Last Friday, the D.C. Circuit entered an order granting PHH’s motion for leave to file a supplemental response to the CFPB’s petition for rehearing en banc. On December 22, PHH and the United States filed responses to the CFPB’s petition with the D.C. Circuit.
In its motion for leave to file a supplemental response, PHH asserted that, in its response, the United States argued that the D.C. Circuit should grant the CFPB’s petition for en banc rehearing on several grounds that were not pressed in the CFPB’s petition and that PHH was therefore seeking an opportunity to be heard on the views expressed by the United States.
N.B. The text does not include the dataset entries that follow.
## Ca2Tl3Al [Cm]
LDA results
ΔH_f: -0.37 eV per atom

## tin fluoride SnF3 [Fm-3m]
HSE06 results
theoretical lowest direct bandgap: 4.680 eV

## intermetallic Sc3ZnAl2 [P4/mmm]
MACE-MPA-0 (machine-learned potential) results
B_0: 74 GPa

## magnesium vanadium oxide MgVO3 [Cmcm], +1.6% equibiaxial strain in (100)
PBEsol+DMFT results
largest lasting magnetic moment of any d shell in the paramagnetic regime: 1.016 μ_B
largest instantaneous d-shell magnetic moment: 1.587 μ_B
Ni2AsSb [P-6m2, #187] by DFT-r2SCAN -> density of states within about 0.2 eV of the Fermi energy 0.459 states/eV per atom, Fermi velocity averaged over the Fermi surface 6.276 10⁵ m/s
stannite-type Cu2MnSnS4 by DFT-PBEsol -> a 5.418 Å, c-axis length 10.69 Å; vs measured: a = 5.548, c = 10.844 Å (single crystal, 293 K, single-crystal X-ray diffraction)
wurtzite InSb [P63mc], (11-20) surface, 9.4 Å film by DFT-PBE -> calculated band gap Eg 0.93 eV; vs measured: bulk InSb (ZnS type, F-43m): band gap 0.17 eV (298 K)
Ni2GeSi(110) slab [Pmm2, #25], 4.5 Å slab by DFT-PBEsol -> work function Φ 4.86 eV
Bi3SbTe6 [Pm, #6], 2D sheet, 1-layer slab by HSE06@PBE -> VBM depth below vacuum 5.46 eV
ZrSn2GeO8 [Pm, #6] by rigid-ion Morse (force field) -> bulk modulus B0 240 GPa
ZnPS3 [C2/m, #12] by DFT-HSE06 -> calculated band gap Eg 3.15 eV; vs measured: optical gap 3.4 eV
β-TeO3(11-20) slab, 7.6 Å slab by DFT-PBE -> VBM depth below vacuum 8.56 eV
pyrite-type AuSb2(001) slab, 13.3 Å slab by r²SCAN+rVV10 (remark: doubtful: it includes the strain energy of another functional's geometry) -> specific surface energy 0.58 J m⁻²
PtNiGe2, (010) film, about 11 Å thick (on the ordered crystal's own axes), with Si for the outermost Ge by r²SCAN+SOC -> work function Φ 4.95 eV
In4Al3GaS4Se4 [Pm, #6] by PBE+D3(BJ) -> effective mass of electrons 0.17 m0
Pb3SSe2(001) slab [Immm, #71], 19.2 Å slab by DFT (LDA) -> VBM depth below vacuum 4.73 eV
AuGaAl(11-20) slab [R-3m, #166], 6.4 Å slab by DFT-PBEsol -> work function Φ 4.58 eV
inverse spinel MgGa2O4 [Imma, #74] by DFT-PBEsol -> a 5.827 Å, unit cell dimension b 5.918 Å, c-axis length 8.262 Å
TiSe2, neutral vacant selenium site in a sheet, simulation box of 36 atoms by DFT-r2SCAN -> work function Φ 5.26 eV
β-HgS [F-43m], (110) surface, 18.7 Å film by DFT-HSE06 -> calculated band gap Eg 0.98 eV; vs measured: HgS (F-43m): optical gap 0.54 eV (film, absorption edge from transmission and reflection)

Calculated properties

akimotoite (magnesium metasilicate) (R-3, no. 148), uniaxially strained by -1% along [0001] | PBEsol | lattice constant a: 4.753 Å | lattice constant c: 13.45 Å | density: 3.800 g/cm³ | mean distance to the nearest neighbour: 1.815 Å | shortest distance from Si to its first shell of neighbours: 1.770 Å | longest distance from Si to its first shell of neighbours: 1.832 Å [expt.: unstrained MgSiO3 (ilmenite type, R-3): a = 4.728, c = 13.559 Å; unstrained MgSiO3 (ilmenite, R-3): density 3.81 g/cm³]
Au2Cu (P-3m1, no. 164), biaxially strained by -0.75% in the (0001) plane | PBE (remark: doubtful) | mean in-plane stress, positive in tension: -1.351 GPa
zinc blende ZnS (F-43m, no. 216) | PET-OMAD-S (machine-learned potential) | volume: 19 Å³ per atom [expt.: volume 19.09 Å³/atom (diffraction)]
SnPb3SSe2Te (Pmm2, no. 25) | PBEsol | volume: 28 Å³ per atom
BaMgSe2 (R-3m, no. 166), under an applied pressure of 2 GPa | MACE-MPA-0 (machine-learned potential) | lowest optical phonon at the zone centre (negative if imaginary): 100.5 cm⁻¹
Pb2TiSnO6 (P4mm, no. 99) | rVV10 | lattice constant a: 3.906 Å | lattice constant c: 9.489 Å | density: 7.764 g/cm³ | mean distance to the nearest neighbour: 2.070 Å
hexagonal close-packed titanium | PBEsol | density of states within about 0.2 eV of the Fermi level: 1.067 states/eV per atom | mean Fermi velocity: 2.747 10⁵ m/s | shear modulus (Hill average): 45.21 GPa | Young's modulus (Hill average): 120.5 GPa | elastic constant C11: 180.4 GPa | elastic constant C12: 93.32 GPa [expt.: shear modulus 44 GPa (alpha, hcp, commercially pure), Young's modulus 110 GPa (annealed), C11 162.4 GPa (α, hexagonal close-packed, single crystal, 298 K, adiabatic), C12 92 GPa (hcp, single crystal, 298 K)]
NbTiO4 (P21/c) | MACE-MPA-0 (machine-learned potential) | elastic Debye temperature: 566.8 K
Ti3V2N5 (R-3m, no. 166), under an applied pressure of 15 GPa | PBEsol (remark: doubtful) | density of states within about 0.2 eV of the Fermi level: 0.461 states/eV per atom
ordered Sn0.5Ge0.25Si0.25 (Pmm2, no. 25) | PW91 (remark: doubtful) | density of states within about 0.2 eV of the Fermi level: 0.067 states/eV per atom
Ca2SbI (P3m1) | PBEsol | bulk modulus: 28 GPa
BaSrZrSnO6 (P4/nmm) | PBEsol | volume: 14 Å³ per atom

PHH’s motion was opposed by the CFPB.
The D.C. Circuit’s per curiam order gives PHH until January 27, 2017 to file its supplemental response, thereby effectively ending speculation that the court might rule on the petition for rehearing en banc before January 20. The order limits PHH’s response to no more than 15 pages.
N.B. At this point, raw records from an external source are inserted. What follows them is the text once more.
{"formula": "SrCaAuSb", "sg": "F-43m, #216", "xc": "DFT-PBEsol", "heat of formation [eV per atom]": -0.9}
{"formula": "LiCu2VSeS3", "sg": "Cm, #8", "xc": "mBJ", "hole effective mass mh* harmonically averaged over directions [m0]": 0.996}
{"formula": "MgLaCo2P2", "sg": "P-3m1, #164", "xc": "PBEsol+DMFT", "largest persistent d-electron local moment in the paramagnet [μB]": 0.177, "largest unscreened (instantaneous) d-shell local moment [μB]": 1.352, "m*/m_band": 1.292}
{"formula": "Li2CrOBr5", "sg": "Cm, #8", "xc": "DFT-r2SCAN", "max. atomic spin moment ms [μB]": 0.935}
{"formula": "Na2SnCd2Te4", "sg": "C2/m, #12", "xc": "DFT-PBEsol", "remark": "doubtful", "average high-frequency dielectric constant": 10.05, "zero-frequency electronic refractive index (directional average)": 3.170}
{"formula": "Ge3Si", "sg": "P3m1", "xc": "DFT-PBEsol", "heat of formation [eV per atom]": 0.0}
{"formula": "Si3Ge2Sn", "sg": "I-4m2", "case": "at 1 GPa", "xc": "TM", "remark": "doubtful: the cell isn't fully relaxed", "mean atomic volume [Å3/atom]": 22}
{"formula": "ZrNiCu4", "sg": "F-43m, #216", "xc": "DFT-PBEsol", "mean atomic volume [Å3/atom]": 13}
First-principles data

crystal, space group, functional, hydrostatic piezoelectric coefficient [pC/N], least principal strain coefficient in a field along the polar axis [pC/N], largest piezoelectric shear coefficient [pC/N], largest coupling of a shear thickness vibration [%]
Ga3SiCN3, Pmn21, r2SCAN, 0.27, -1.1, 2.7, 1.3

At the HSE06 level, a missing carbon atom in 3C-silicon carbide [F-43m, no. 216] (3C polytype, charge +1, spin 1/2, about Cs symmetry, nucleus: Si with 4 C at 1.88 to 1.89 Å, 5.44 Å from the atom with the most spin, mean of 4 alike) (remark: the isotropic part lacks core polarization) shows a smallest-magnitude principal value of the ²⁹Si hyperfine tensor of -8.35 MHz, a median-magnitude eigenvalue of A(²⁹Si) of -8.63 MHz and a largest-magnitude principal component of A(²⁹Si) of -12.2 MHz.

DFT results

Compound  Symmetry  Theory  Wavelength at the reflectance minimum [nm]  Reflectance at the dip [%]
intermetallic NbNi₃Al₂  P4/mmm  r²SCAN  610  39
calcium indium germanide (Ca₄In₃Ge)  P4/mmm  r²SCAN  460  49
SrY2S3  Immm  r²SCAN  440  4
intermetallic YGa₂  Imma  r²SCAN  670  50
intermetallic Rh₂VAl  I4/mmm  r²SCAN  740  51
intermetallic ScTaFe₂  Fm-3m  r²SCAN  570  51
cesium mercury tin bromide (Cs₂Hg₂SnBr₄)  I4/mmm  r2SCAN+rVV10  610  15
La2Cu3InAl4  P-4m2  r²SCAN  700  49
intermetallic Mg₄Ni  I4/m  r²SCAN  700  65
lanthanum nickel antimonide (LaNiSb)  P6₃mc  r²SCAN  470  33
cesium copper iridium oxide (Cs₂Cu₂IrO₆)  R-3m  r2SCAN+U  590  30
ordered SrSn₁.₅Ge₀.₅  Imm2  r²SCAN  690  39
intermetallic Mg₃Bi  I4/mmm  r²SCAN  420  63
intermetallic Ta₈Nb₃  C2/m  r²SCAN  560  39
Hf2ZrPd3  P4/mmm  r²SCAN  400  23
intermetallic YMg₄Ag₂  Cmmm  r²SCAN  480  67
ordered NiGa₀.₂Al₀.₈  P4/mmm  r²SCAN  620  31
HfZrRh2  Cmcm  r²SCAN  440  41
intermetallic Ti₃TaRu₂  P4/mmm  r²SCAN  490  54
intermetallic MgTiNiIr  F-43m  r²SCAN  530  45
intermetallic Ta₂Ni₃Ir₃  Pmmm  r²SCAN  400  57
intermetallic TbCu₄Au  F-43m  r²SCAN  740  38
mitrofanovite Pt₃Te₄  -  r2SCAN+rVV10  700  63
indium hafnium telluride (InHfTe₂)  P-3m1  r2SCAN+rVV10  540  29
LaMg8Ag4  I4/mmm  r²SCAN  450  58
YPd5Ga2  I4/mmm  r²SCAN  540  47
intermetallic LaNiAl₆  P4/mmm  r²SCAN  610  55
intermetallic ZnGa₆Sn  P-1  r²SCAN  630  77
Ca2Ag3Al  Fmmm  r²SCAN  730  64
yttrium magnesium cobalt germanide (YMgCo₂Ge₂)  P-3m1  r²SCAN  400  31
intermetallic MgTi₄Rh₅  P4/mmm  r²SCAN  580  43
EuGe2-type calcium disilicide  -  r²SCAN  460  39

The order also indicates that “Chief Judge Garland did not participate in this matter.” We understand that Chief Judge Garland recused himself from deciding cases while his U.S. Supreme Court nomination was pending. However, since his nomination formally expired on January 3, 2017, when the 114th Congress was adjourned, we find it puzzling that he did not participate in the decision to grant PHH’s motion. As we previously reported, D.C. Circuit rules provide that a majority of the circuit judges who are in regular active service and who are not disqualified may order that an appeal be reheard by the court en banc. There are currently 11 active judges, of whom 7, including Chief Judge Garland, were appointed by either President Obama or President Clinton.